# Problem details:
From the text below on discrete-time information sources, list every sentence that contains the word "finite" or the word "infinite", in order of appearance.

# Source extract:
-=-=-

A discrete-time information source can be modeled as a discrete-time random process \(P=\{X_k, k \ge 1\}\). \(P\) is an infinite collection of random variables indexed by the set of positive integers. The index \(k\) is referred to as the "time" index. Random variables \(X_k\) are called letters. We assume that all \(H(X_k)\) are finite.

The total entropy of a finite subset of \(\{X_k\}\) (\(H(X_k, k\in A)\) where \(A \subset P\)) is finite because of the independence bound for entropy and our assumption that all \(H(X_k)\) are finite. Apart from special cases the joint entropy of an infinite collection of letters is usually infinite, therefore it is generally not meaningful to discuss the entropy of \(P\).

-=-=-

# Data shown:
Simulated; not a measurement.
{"formula": "Ca4MgSi2N6", "space_group": "Fddd", "property": "point defect", "of": {"defect": "Si on Mg's site"}, "method": {"name": "HSE06 supercell at one k-point, with the atoms held where r²SCAN left them after a search in PBEsol, and corrected for its size", "program": "VASP 6.6.1, with our DFT code for the band gap and the permittivities, and pydefect 0.10.1 for the correction"}, "notes": ["Charges from +2 to −2 were calculated, in a supercell of 78 atoms whose images lie 9.6 Å apart. There, at one mean-value k-point, away from Γ, VASP relaxed 16 defect structures with PBEsol, and then, with r²SCAN, the best at each charge that the defect held. A relaxation stops, often at its first step in the second functional, once it is predicted to gain under 4 meV more in the first or 8 meV in the second, and that gain is counted. One that runs out of steps may have up to 50 meV left. The size correction (after Kumagai and Oba) uses a static permittivity of 13 to 35 by axis.", "Only the nearest neighbours are listed, so longer bonds may be left out.", "The remaining notes are on the crystal's structure and ground state.", "The gap in r²SCAN is typically 20 to 30% too narrow, by our tests."], "caution": "Some of these results are doubtful; see the notes after them.", "values": {"host_band_gap_eV": 3.65, "stable_charges": [2, 0, -1, -2], "transition_levels": [{"charges": "+2/0", "above_valence_band_eV": 2.42, "below_conduction_band_eV": 1.23}, {"charges": "0/-1", "above_valence_band_eV": 2.98, "below_conduction_band_eV": 0.67}, {"charges": "-1/-2", "above_valence_band_eV": 3.33, "below_conduction_band_eV": 0.31}]}, "structure": {"origin_choice": 2, "cell": {"a": 7.559, "b": 9.624, "c": 19.273}, "sites": [["Ca", "16g", 0.125, 0.125, 0.2876], ["Ca", "16g", 0.125, 0.125, 0.4729], ["Mg", "8a", 0.125, 0.125, 0.125], ["Si", "16e", 0.4682, 0.125, 0.125], ["N", "16f", 0.125, 0.4852, 0.125], ["N", "32h", 0.0884, 0.371, 0.4481]], "relaxed_in": "r²SCAN", "starting_structure": "a guess, made by putting other elements into another crystal's structure, and relaxing or resizing it with learned potentials"}, "ground_state": {"method": "r²SCAN", "program": "our DFT code", "energy_above_hull_meV_per_atom": 0, "magnetic_order": "none"}, "notes_on_the_results": {"notes": ["VASP then ran HSE06 on five of the defect's structures and on the perfect cell, with the atoms held. Those are the states that were stable in r²SCAN or might become so, and the hybrid hasn't tested any other charge. The valence-band top is the perfect cell's highest level, moved by r²SCAN's step from its k-point to the true top, and the gap of 3.6 eV is HSE06's by our DFT code.", "As the Fermi level rises through the gap, the defect's charge goes from +2 to 0, then −1, then −2. (+2/0) lies 2.42 eV above the valence-band top and 1.23 eV below the conduction-band bottom. It takes more than one electron at once (negative U), and there the charge +1 lies 0.12 eV higher. (0/−1) lies 2.98 eV above the valence-band top and 0.67 eV below the conduction-band bottom. (−1/−2) lies 3.33 eV above the valence-band top and 0.31 eV below the conduction-band bottom.", "Counting from the valence-band top, the study from r²SCAN's energies, in the same gap, has (+2/0) at 2.39 eV; (0/−1) at 2.95 eV; (−1/−2) at 3.31 eV.", "At a charge of +2, it has 4 N at 1.84 Å and 2 Si at 2.52 Å, where Mg had 4 N at 2.14 Å and 2 Si at 2.59 Å. At a charge of 0, it has 2 N at 1.77 Å and 2 Si at 2.67 to 2.70 Å, where Mg had 4 N at 2.14 Å and 2 Si at 2.59 Å (of which 2 N are now 2.71 to 2.75 Å away), and lies 0.5 Å off the site. At a charge of −1, with one unpaired electron and 34% of the atoms' spin on one Si, it has 2 N at 1.84 Å and 2 Si at 2.68 Å, where Mg had 4 N at 2.14 Å and 2 Si at 2.59 Å (of which 2 N are now 2.78 Å away). At a charge of −2, it has 2 N at 1.95 Å and 2 Si at 2.68 Å, where Mg had 4 N at 2.14 Å and 2 Si at 2.59 Å (of which 2 N are now 2.76 Å away).", "HSE06 often makes so wide a gap too narrow, by a few tenths of an eV or, in the widest, by over 2 eV, so levels may lie further from one edge or both than is given, and one just inside the true gap may be missed."], "on_the_method": {"known_error": "This sort of defect wasn't checked systematically, but donors' levels deeper than 0.1 eV were 0.3 eV from measured ones on average, and anion vacancies' 0.5 eV."}}, "run_times": {"this_property": ["Our DFT code, r²SCAN single point (26 atoms, 32 k-points): 11 s on 4 vCPUs (AMD EPYC).", "Our DFT code, HSE06 single point with band energies (26 atoms, 3×3×3 k-mesh, bands at 4 k-points): 97 s on 16 vCPUs (AMD EPYC).", "Our DFT code, r²SCAN single point with band energies (26 atoms, 63 k-points, bands at 4 k-points): 18 s on 4 vCPUs (AMD EPYC).", "Our DFT code, r²SCAN DFPT Γ-point phonons, permittivity and Born charges with their ground state (26 atoms, 32 k-points, further k-points of its own for the field's response): 43 s on 16 vCPUs (AMD EPYC).", "pydefect, finite-size charge corrections, 20 runs: 3 s each on 4 vCPUs (AMD EPYC), summing to 60 s.", "Its runs, timed or not, include those on the perfect crystal, and the semilocal search for the defect's structures."]}}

-=-=-

# Exercise answer:
- \(P\) is an infinite collection of random variables indexed by the set of positive integers.
- We assume that all \(H(X_k)\) are finite.
- The total entropy of a finite subset of \(\{X_k\}\) (\(H(X_k, k\in A)\) where \(A \subset P\)) is finite because of the independence bound for entropy and our assumption that all \(H(X_k)\) are finite.
- Apart from special cases the joint entropy of an infinite collection of letters is usually infinite, therefore it is generally not meaningful to discuss the entropy of \(P\).